The tale of the trek 

How octogenarians Martin and Esther Kafer climbed Kilimanjaro, set a world record and found both hope and despair

click to flip through (5) BY SUE OAKEY-BAKER
 

Page 6 of 10

"Esther made these," says Martin. "We got very cold once, on an expedition. We had to bivy. When we got home, she made these down jackets and our sleeping bags." He smiles at his wife.

"How long ago was that?" I sense the answer.

"1965." Martin's memory kicks in immediately.

"No way! They're older than me!" We all have a chuckle at their 47-year-old gear, but it seems in good shape apart from a few patches.

The group wants to know what summit night will be like. It will take 13 hours to go to the summit and back to high camp. We begin to hike at night so that we will be on the summit close to sunrise. Otherwise the clouds rise up quickly from the plains and obscure the view. It has also been said that if you could see the way, you might not go. It could be anywhere between minus 4 and minus 30 Celsius. It could be windy or it could be calm. It could snow. If the sky is clear we could see a full moon. The forecast changes quickly. Kilimanjaro is so big and so alone that it makes its own weather. How hard will it be? I don't know. It varies from person to person.

They have done everything right. They have trained, they have the proper equipment, they have ascended at a slow and steady rate without overexerting in order to acclimatize, they have taken Diamox (a diuretic that speeds acclimatization), they have eaten a diet high in carbs, they have kept hydrated. But there is no guarantee that they will make the summit.

And you can do everything right to prevent Alzheimer's and still get it.

The next day we cross the barren saddle in six and a half hours and arrive at our high camp, Kibo Hut, at 4,714 metres, nestled at the base of the grey volcanic cone, which is Kibo. I point out the scree path that zigzags its way up the side of the mountain, getting steeper as it gets higher, until it reaches the crater rim. At 11 p.m. we will begin our push to the summit.
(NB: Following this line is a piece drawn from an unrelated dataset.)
Ga₂In₄As₃Sb₃ (space group Amm2) (strained +2.25% in shear between [100] and [010]) was studied in PBEsol, where its mean nearest-neighbour (NN) spacing equals 2.740 Å, its minimum distance from Ga to its nearest neighbors equals 2.602 Å and its largest Ga–ligand distance in the first coordination shell equals 2.925 Å. Within r²SCAN, IrAs (space group P63/mmc) (on the lattice of CoAs) is found to have a mean nearest-neighbour (NN) spacing of 2.388 Å and a mean distance between the iridium site and the 8 closest atoms of 2.414 Å. Within PBE, Sr₃Au₂ intermetallic (space group R-3) (strained +3.38% in shear between [0001] and [11-20]) is found to have a mean nearest-neighbour (NN) spacing of 3.214 Å, a minimum distance from Au to its nearest neighbors of 3.143 Å and a largest Au–ligand distance in the first coordination shell of 3.694 Å. Within PBEsol, CoNi₂Al₃ intermetallic (space group P4/mmm) (strained +6.75% in shear between [100] and [001]) is found to have a mean nearest-neighbour (NN) spacing of 2.415 Å, a minimum distance from Ni to its nearest neighbors of 2.419 Å and a largest Ni–ligand distance in the first coordination shell of 2.544 Å. InGa3As2Sb2 (space group Pm) (+1.12% shear strain between [001] and [010]) was studied in PBE, where its mean nearest-neighbour (NN) spacing equals 2.590 Å, its minimum distance from Ga to its nearest neighbors equals 2.532 Å and its largest Ga–ligand distance in the first coordination shell equals 2.714 Å. RuCo₂Si₆ (ruthenium cobalt silicide) (space group P-3m1) (+3% strain along [0001], no Poisson relaxation) was studied in PBEsol, where its mean nearest-neighbour (NN) spacing equals 2.315 Å, its minimum distance from Ru to its nearest neighbors equals 2.449 Å and its largest Ru–ligand distance in the first coordination shell equals 2.570 Å. Ni₂Cu₃ intermetallic (space group C2/m) ((001) plane strained biaxially by +2.4%, remaining dimensions unchanged) was studied in PBE, where its mean nearest-neighbour (NN) spacing equals 2.524 Å, its minimum distance from Cu to its nearest neighbors equals 2.522 Å and its largest Cu–ligand distance in the first coordination shell equals 2.592 Å. Within r²SCAN, PbHgS₂ (lead mercury sulfide) (space group P3m1) (at the lattice parameters of PbCdS₂) is found to have a mean nearest-neighbour (NN) spacing of 2.621 Å and a mean distance between the mercury site and the 4 closest atoms of 2.564 Å. Cs₂GeI₆ (space group Fm-3m) (-3.6% strain along [110], no Poisson relaxation) was studied in PBEsol, where its mean nearest-neighbour (NN) spacing equals 3.006 Å, its minimum distance from Ge to its nearest neighbors equals 2.761 Å and its largest Ge–ligand distance in the first coordination shell equals 2.768 Å. Within PBEsol, MgLaTl intermetallic (space group P-62m) (+1.6% strain along [11-20], no Poisson relaxation) is found to have a mean nearest-neighbour (NN) spacing of 3.114 Å, a minimum distance from Mg to its nearest neighbors of 2.999 Å and a largest Mg–ligand distance in the first coordination shell of 3.765 Å. GaAl₂N₃ (gallium aluminum nitride) (space group P3m1) (strained +3% in shear between [11-20] and [1-100]) was studied in PBEsol, where its mean nearest-neighbour (NN) spacing equals 1.897 Å, its minimum distance from N to its nearest neighbors equals 1.887 Å and its largest N–ligand distance in the first coordination shell equals 1.955 Å. TaCo₂Ag intermetallic (space group Fm-3m) (at the lattice parameters of TaRu₂Ag) was studied in PBE, where its mean nearest-neighbour (NN) spacing equals 2.730 Å and its mean distance between the cobalt site and the 8 closest atoms equals 2.730 Å. Within PBE, NaPt2 (space group Fd-3m) (on the lattice of NaAg2) is found to have a mean nearest-neighbour (NN) spacing of 2.998 Å and a mean distance between the platinum site and the 6 closest atoms of 2.835 Å. A sheet of In2Te3 (+2% biaxial strain in its plane) was studied in PBEsol, where its mean nearest-neighbour (NN) spacing equals 2.923 Å, its thickness d from the bottommost to the topmost atom equals 6.878 Å, its minimum distance from Te to its nearest neighbors equals 2.869 Å and its largest Te–ligand distance in the first coordination shell equals 3.140 Å. Within PBEsol, ordered Ge₀.₂₅Si₀.₇₅O₂ (space group C2/m) ((001) plane strained biaxially by -2.4%, remaining dimensions unchanged) is found to have a mean nearest-neighbour (NN) spacing of 1.750 Å, a minimum distance from O to its nearest neighbors of 1.735 Å and a largest O–ligand distance in the first coordination shell of 1.872 Å. Within PBEsol, CdV₂Se₄ (cadmium vanadium selenide) (space group Fd-3m) (at the lattice parameters of CdCr₂Se₄) is found to have a mean nearest-neighbour (NN) spacing of 2.538 Å and a mean distance between the vanadium site and the 6 closest atoms of 2.534 Å. Within rev-vdW-DF2, GeSb2Te4 (space group R3m) (+3% uniaxial strain along [1-100], other dimensions held) is found to have a mean nearest-neighbour (NN) spacing of 3.001 Å, a minimum distance from Te to its nearest neighbors of 2.861 Å and a largest Te–ligand distance in the first coordination shell of 3.344 Å. Cu₂V₂O₇ (copper pyrovanadate) (space group C2/m) (strained +1.12% in shear between [100] and [010]) was studied in PBE, where its mean nearest-neighbour (NN) spacing equals 1.749 Å, its minimum distance from V to its nearest neighbors equals 1.685 Å and its largest V–ligand distance in the first coordination shell equals 1.786 Å. MnS (manganese sulfide) (space group Cmc2₁) (+1.5% strain along [100], no Poisson relaxation) was studied in PBEsol, where its mean nearest-neighbour (NN) spacing equals 2.328 Å, its minimum distance from S to its nearest neighbors equals 2.328 Å and its largest S–ligand distance in the first coordination shell equals 2.345 Å. SnZrNb₂O₈ (tin zirconium niobium oxide) (space group Pmm2) (at the lattice parameters of SnZrTi₂O₈) was studied in PBEsol, where its mean nearest-neighbour (NN) spacing equals 2.029 Å and its mean distance between the niobium site and the 4 closest atoms equals 2.013 Å. Within PBE, InGaPAs (space group Cm) (-2.25% biaxial strain in the (001) plane, other dimensions held) is found to have a mean nearest-neighbour (NN) spacing of 2.434 Å, a minimum distance from As to its nearest neighbors of 2.431 Å and a largest As–ligand distance in the first coordination shell of 2.610 Å. Within LDA, Y2Sc3N5 (space group R-3m) (+1% biaxial strain in the (0001) plane, other dimensions held) is found to have a mean nearest-neighbour (NN) spacing of 2.295 Å, a minimum distance from Y to its nearest neighbors of 2.369 Å and a largest Y–ligand distance in the first coordination shell of 2.370 Å. TaMoSSe3 (space group P3m1) (+2% biaxial strain in the (0001) plane, other dimensions held) was studied in PBE+D3(BJ), where its mean nearest-neighbour (NN) spacing equals 2.533 Å, its minimum distance from Ta to its nearest neighbors equals 2.473 Å and its largest Ta–ligand distance in the first coordination shell equals 2.603 Å. TiVSi4 (space group Amm2) (+2.4% biaxial strain in the (010) plane, other dimensions held) was studied in PBEsol, where its mean nearest-neighbour (NN) spacing equals 2.501 Å, its minimum distance from Si to its nearest neighbors equals 2.415 Å and its largest Si–ligand distance in the first coordination shell equals 3.200 Å.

We spend the late afternoon packing daypacks for the summit. I circulate to answer questions. "Don't forget your sunglasses and sunscreen. They'll be the last thing on your mind at 11 tonight." Memory lapses can affect emotions and cause anxiety. The air is thin and the pressure of making the summit nears. Tolerance wanes and fear slips in. "You are the worst tent-mate I've ever had!" One spouse says to another. "You're good at your job at home but you are useless here." The couples vent their anxieties. When you love someone you have to learn to forgive because they will hurt you. Facing the adversity together ultimately makes their relationship stronger. But what would happen if the mood changes were constant and permanent and abusive? What if your partner was getting Alzheimer's? What if your partner forgot who you were?